When we think of a contact center, we traditionally picture a building or two with a mass of people inside, all talking on phones. The whole setup - buildings, people, desks, chairs and of course telephones, computer hardware and software is a big investment that has been perhaps years in the making and costs a great deal to maintain.
The Cloud is changing this model and the costly capital investments of the past can largely be replaced by services available over the internet and paid for as needed. One particular tool that is making this adoption easier and quicker is WebRTC.
Gone are the requirements for a physical phone plugged into a legacy on-premise system. Agents can now be located wherever you like and through WebRTC the only tool they need to start working in your contact centre is a computer or tablet with a browser. A remote contact center agent simply needs to access a given url and the contact center functionality will be supplied to their screen, including the ability to make voice and video calls.

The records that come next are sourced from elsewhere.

crystal, space group, system, theory, remark, result
Be(0001) on NbB(010) (CrB structure), -, -, ML-r2SCAN+rVV10, this method failed a lab check, ideal work of separation (W_sep) 4.04 J/m²
Ge10H12C5N3O12, P21/c, at 300 K, ML-r2SCAN, -, lattice thermal conductivity κ_pure of isotopically pure material 1.94 W/mK
Au4PtBa7, Cm, -, ML-r2SCAN, -, Drude plasma frequency 1.96 eV
AlAuTe2, I-42d, -, ML-HSE06+D3, -, formation energy from the elements -0.32 eV atom⁻¹
In0.5625Al0.4375P/GaP on Zn0.875Cd0.125Se(001), -, -, ML-HSE06 with spin–orbit coupling, this method failed a lab check, ΔE_v (first layer relative to the second layer) -0.45 eV
TiCuF6, R-3, T = 300 K, ML-r2SCAN, -, lattice thermal conductivity κ_pure of isotopically pure material 3.7 W/mK
ReGdB4, Pbam, -, ML-r2SCAN, -, estimated E_g 0.00 eV
orthorhombic GeSe(001)/orthorhombic InGaN2(100) [wurtzite (11-20)] heterointerface, -, -, ML-r2SCAN+rVV10 with HSE06 band edges, -, ΔE_v (film relative to the substrate) 1.05 eV
LiTa2Fe4P3O19, Cm, -, ML-r2SCAN+U and HSE06, -, static dielectric constant κ 13.9
UCaAg2Se4, P2/m, -, ML-r2SCAN+rVV10, -, effective mass of electrons 3.8 m₀
(0001) MgRh surface, R-3m, -, ML-RPBE, -, H adsorption energy (RPBE) -0.67 eV
Cr6Sb8O25, P-1, -, ML-r2SCAN+U, without LO-TO splitting, highest Γ-point phonon frequency 798 cm⁻¹
junction between AgNbO3 and KNbO3 on a (001) Ba0.5Pb0.5HfO3 substrate, -, -, an ML model of a dielectric-dependent hybrid with spin–orbit coupling, this method failed a lab check, ΔE_c (second layer relative to the first layer) -0.02 eV
In(001)/ML ZrSe2 junction, -, -, ML-r2SCAN+rVV10, -, work per unit area to rigidly separate the interface 0.50 J/m²
BiSeBr, C2/m, -, ML-r2SCAN+rVV10, -, effective mass of electrons 0.31 m₀
InMgAgSe3, Cm, -, ML-HSE06, -, estimated E_g 1.20 eV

Remote agents can become nomadic if they choose. As long as they can access the internet and have a decent connection there is no reason why they need to always be in the same location. Perfect for agents who lead a less conventional lifestyle and ideal for contact centers who value those agents' skills and want to keep hold of them.
Not only will the agent be able to talk to the customer, WebRTC capability includes video functionality which can greatly enhance the agent/customer experience and increase overall satisfaction for both. The ability for agents to co-browse with customers and colleagues further adds to the benefits offered through WebRTC; one click is all that is needed, no time consuming additional login required to a separate application.
The WebRTC function for the agent can be provided in whatever guise is required; a simple button which opens up when clicked to display a traditional keypad where the agent clicks the digits required to dial a telephone number or it might be a small entry field that displays the number that has been typed in. Regardless of display layout, the ease with which a number can be dialled is not changed.